It may just be the looming end of the great global easing experiment, but as this graphic shows, investors have spent another quarter piling into risk assets.

Emerging market stocks .MSCIEF have added almost 7 percent. Wall Street .SXP and MSCI’s 46-country world share index .WORLD have both risen 4 percent, with the latter on its longest run of gains since late 1997, when 11 rising quarters came to an end.

Debt from some of the world’s most politically strained countries has also rallied.

Analysts ascribe this to a mix of higher global growth, cheap and plentiful central bank liquidity, subdued inflation, and until the last few weeks, a weak dollar.

“The market moved already considerably in the first half of the year, so it has been a consolidation of the gains,” said ABN Amro chief investment officer Didier Duret.

“The last three months were a kind of intermediary zone, between the hopes (for stimulus) generated by the U.S. administration and the confirmation that we have a strong recovery globally.”

A standout change since the end of the first half has been in the price of oil. LCOc1

Crude was down 16.5 percent at the end of June, but its 20 percent rebound has hoisted it back into positive territory for the year. It has had its best quarter since the second quarter of 2016, marking its fifth quarterly gain of 20 percent or more in the last decade.

Metals have also shone. Industrial bellwether copper CMCU3 has added almost 8 percent and zinc CMZN3 and nickel CMNI3 have jumped 14 and 11 percent respectively.

Those commodity gains have been helped, as this graphic shows, by the weak dollar, which is still down for the year against most world currencies.

 

The 2.4 percent quarterly fall in the dollar index .DXY has been a relative improvement, though. It has also regained ground against the euro, the yen, China’s yuan CNH=CNY= and Mexico’s peso MXN= in recent weeks. The latter remains the world’s second-best performer of 2017.

The euro EUR=, boosted by European Central Bank talk of winding down its more than 2 trillion-euro stimulus programme, is up more than 3 percent since the start of July and nearly 12 percent year-to-date.

Debt in domestic emerging-market currencies has rallied .JGEGDCM. Average yields – which broadly reflect borrowing costs – measured by a widely tracked JPMorgan index are now less that a percentage point above all-time lows.

“The market does seem a bit frothy in some areas,” said State Street Global Advisors’ Abhishek Kumar.

Japan’s heavyweight Nikkei stock index .N225 has eked out a token 1 percent as the yen has stayed steady.

But emerging markets and the so-called FANGs – Facebook, Amazon, Netflix and Alphabet, or Google – again have made the eye-catching moves.

Brazilian stocks have recovered from the country’s latest political scandal to jump 20 percent in dollar terms. China is up over 13 percent and Russia has surged more than 14 percent, though it is still down for the year.

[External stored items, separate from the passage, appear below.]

Formula & Space group & Theory & Magnetisation [T] & Spin polarisation at Fermi level [%] \\
\hline
Ba2 Ni1 O6 Ru1 & Fm3̄m & r²SCAN+U & 0.36 & 100 \\
Ni2 Pd1 & Pnma & DFT-r2SCAN & 0.59 & -77 \\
Simulation summary

| compound | symmetry | case | theory | remark | effective mass of electrons [m0] |
|---|---|---|---|---|---|
| triclinic Rb2GeBr3Cl2I | #1 | - | r2SCAN | - | 0.71 |
| monoclinic LiH3O2 | #12 | - | LDA | - | 0.53 |
| trigonal ZrPt3S8 | #164 | - | r²SCAN+D3(BJ) | - | 0.63 |
| Mg3Zn2STe4 | R3m | - | HSE06 | - | 0.23 |
| orthorhombic ThSeF2 | #59 | on the lattice of ThSF2 | mTASK | doubtful | 2.35 |
| tetragonal MgZn2Se3 | #119 | - | r2SCAN | - | 0.16 |
| monoclinic Y2Si2S7 | #12 | - | PBEsol | - | 0.41 |
| tetragonal AuIn5S4Se4 | #111 | - | PBEsol | doubtful: the gap is so narrow that the bands may be inverted | 0.07 |
| tetragonal K5AgO2Se | #123 | +2% uniaxial strain along [001], other dimensions held | r2SCAN | - | 0.63 |
| tetragonal MgPb4SSe4 | #87 | +0.5% biaxial strain in the (001) plane | HSE06 | - | 0.21 |
| monoclinic K2Te5 | #12 | - | HLE17 | - | 0.20 |
| tetragonal CIN | #129 | - | r²SCAN+rVV10 | doubtful | 1.32 |
| cubic RbVN2 | #227 | - | SCAN+rVV10 | - | 0.25 |
| cubic Be3HgS4 | #215 | - | PBEsol | - | 0.21 |
| Cd2Zn2Se3Te | C2 | -1% biaxial strain in the (001) plane | PBEsol | - | 0.07 |
| cubic perovskite strontium metasilicate | - | -1% biaxial strain in the (001) plane | PBEsol | - | 0.34 |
Simulation summary

formula, space group, functional, enthalpy of formation [eV/atom], measured
NdRh2Al10, "Cmcm, No. 63", r²SCAN, -0.61, -
PaSc, "P-6m2, No. 187", r2SCAN+rVV10, 0.09, -
SrSiO3, "Pm-3m, No. 221", r²SCAN, -2.99, SrSiO3 (C2/c): formation enthalpy = -390.6 kcal/mol
La2CdIn5, "I4/mmm, No. 139", r2SCAN+rVV10, -0.56, -
AlSb, -, r²SCAN, -0.27, formation enthalpy = -12.034 kcal/mol (298 K)
LaScHg, "P4/nmm, No. 129", r²SCAN, -0.43, -
ZnFe2V3O11, "P-1, No. 2", r2SCAN+U, -2.10, -
Sc3Se4, "R-3m, No. 166", r²SCAN, -1.87, -
alpha-CaZn2(PO4)2, -, r²SCAN, -2.49, -
Ge4Se3S, "P-1, No. 2", r2SCAN+rVV10, -0.23, -
CsAsCl4, "P21, No. 4", r²SCAN, -1.33, -
NbFeB, "P-62m, No. 189", r²SCAN, -0.51, -
ScPtGa, "Pnma, No. 62", r²SCAN, -1.15, -
BaY2O2, "I4/mmm, No. 139", r²SCAN, -2.51, -
Mn2Pt5Zn, "P4/mmm, No. 123", r²SCAN, -0.59, -
V3Sn, "Pm-3n, No. 223", r²SCAN, -0.15, "formation enthalpy = -66.9 kJ/mol (cubic, 298 K)"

Calculated properties

Crystal	Space group	Theory	Remark	Result
AcO(N3)	P4/nmm	r2SCANh	-	V/N 15.5 Å3/atom
Cs2KFeF6	Fm-3m	r2SCAN+U	the magnetic order is undecided	net spin moment 0.50 μB/atom
FeB₂O₃F₂	No. 5	r2SCAN+U	-	highest magnetic moment on any atom 3.54 μ_B; μ_0M 0.00 T; energy gain of the FM state over the most stable alternative spin configuration -2 meV per magnetic atom
(S₂Cl₃)₂(SO₄)	No. 5	r2SCAN+D4	-	crystallographic density D_x 2.17 g/cm^3; energy relative to competing phases 175 meV per atom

Simulation summary

When Ag1 Al2 La1 Pd1 (Cmme, #67) is calculated with r2SCAN meta-GGA, the lattice constant a is 6.264 Å, the lattice constant b is 6.280 Å and the lattice constant c is 10.48 Å.

We ran DFT (PBEsol) on Lu incorporated on the Sn sublattice in Cu2ZnSnS4 (copper zinc tin sulphide) (I-4, #82) (1 in every 4 substituted) and found that its substitution energy is -2.71 eV.

When the (110) surface of MnFe2Ni3 (Amm2) (6.1 Å film) is calculated with HSE06 hybrid DFT, the theoretical band gap is 0.00 eV.

We ran r2SCAN meta-GGA on Bi incorporated on the Te sublattice in Ag1 F1 Sr1 Te1 (P4/nmm, #129) (1 in every 8 substituted) and found that its substitution energy is 1.84 eV.

When Ba1 Po4 Sr3 (Pm-3m, #221) is calculated with PBEsol+D3, the hole mass (harmonic mean over directions) is 0.232 m_e, the shear modulus (Hill average) is 20.94 GPa, the Young's modulus (Hill average) is 52.73 GPa, the highest zone-centre vibration of the computed cell is 123.1 cm⁻¹, the energy of mixing from BaPo and SrPo in the Fm-3m structure is 17.25 meV/atom and the Poisson's ratio (Hill average) is 0.259.

We ran r2SCAN meta-GGA on the (001) surface plane of Pd1 Sb1 Zr1 (Pnma, #62) (4.0 Å thin film) and found that its theoretical band gap is 0.00 eV.

When Ag2 Al1 (Fmmm, #69) is calculated with DFT (PBEsol), the lattice constant a is 4.597 Å, the lattice constant b is 4.603 Å, the density is 8.411 g/cm³, the mean distance to the nearest neighbour is 2.711 Å and the mean distance from Ag to its 14 nearest neighbours is 2.940 Å. Experimentally, Ag2 Al1 (Mg type (hP2), P63/mmc) has a density of 8.12 g/cm³.

When the (001) surface plane of Ca2 Mg1 O3 (Immm, #71) (9.8 Å thin film) is calculated with rMS-RPBEl, the electron affinity is 0.93 eV.

We ran DFT (PBEsol) on Ru incorporated on the Ir sublattice (site 1 of 3) in Ga3 In1 Ir4 La2 (P-4m2, #115) (5% Ru doping) and found that its density of states within about 0.4 eV of the Fermi level is 0.489 states/eV per atom.

We ran rVV10 on a neutral S vacancy (site 2 of 3) in In1 S6 Ti3 (P-3m1, #164) (cell size N_atoms = 30) and found that its density of states within about 0.4 eV of the Fermi level is 0.582 states/eV per atom.

We ran rMS-RPBEl on Sn incorporated on the Al sublattice in Ag1 Al3 Ti2 (R-3m, #166) (1 in every 12 substituted) and found that its density of states within about 0.4 eV of the Fermi level is 0.620 states/eV per atom, its spin polarisation near the Fermi level is -26.50 %, its net spin moment of the cell is 5.579 μB and its largest spin moment on one atom is 0.601 μB.

We ran r2SCAN meta-GGA on Mo incorporated on the Cr sublattice in Cr4 Hf1 Zr1 (F-43m, #216) (1 in every 16 substituted) and found that its lattice constant a is 7.114 Å, its mean distance from the doped site to its 6 nearest neighbours is 2.566 Å and its change in volume per atom is 1.401 %.

When SrInBF6 (P1) is calculated with rVV10 (remark: doubtful), the hole mass (harmonic mean over directions) is 2.861 m_e.

When the (001) surface plane of Ag1 Au1 (Pmma, #51) (10.0 Å thin film) is calculated with r2SCAN+SOC, the surface energy is 0.91 J/m2.

We ran SOGGA11-X on Ge3 Si3 Sn2 (Amm2, #38) and found that its theoretical widest gap near the Fermi level is 1.831 eV and its theoretical gap between filled and empty levels is 1.831 eV.

We ran vdW-DF-C09 on Ag incorporated on the Mg sublattice in Au1 Ga1 Mg2 Sr1 (I4mm, #107) (1 in every 10 substituted) (remark: doubtful: it includes the strain energy of another functional's geometry) and found that its substitution energy is 0.26 eV.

Netflix (NFLX.O) is up 20 percent, Facebook (FB.O) 10 percent, Apple (AAPL.O) 6 percent and Google (GOOGL.O) 4 percent, reflecting not just a global tech addiction but also the cheap money sloshing round markets.

Britain may well be stuck in messy negotiations over quitting the European Union and an even messier domestic power struggle, but the pound has scored its third straight quarterly gain against the dollar and squeezed out a miniscule one against the euro.

At the bottom of the performance league table again is Greece. Its all-too-familiar worries have taken 14 percent off its stock market, although news in recent days that banks there will be spared another stress test, at least for now, has eased some of the pressure.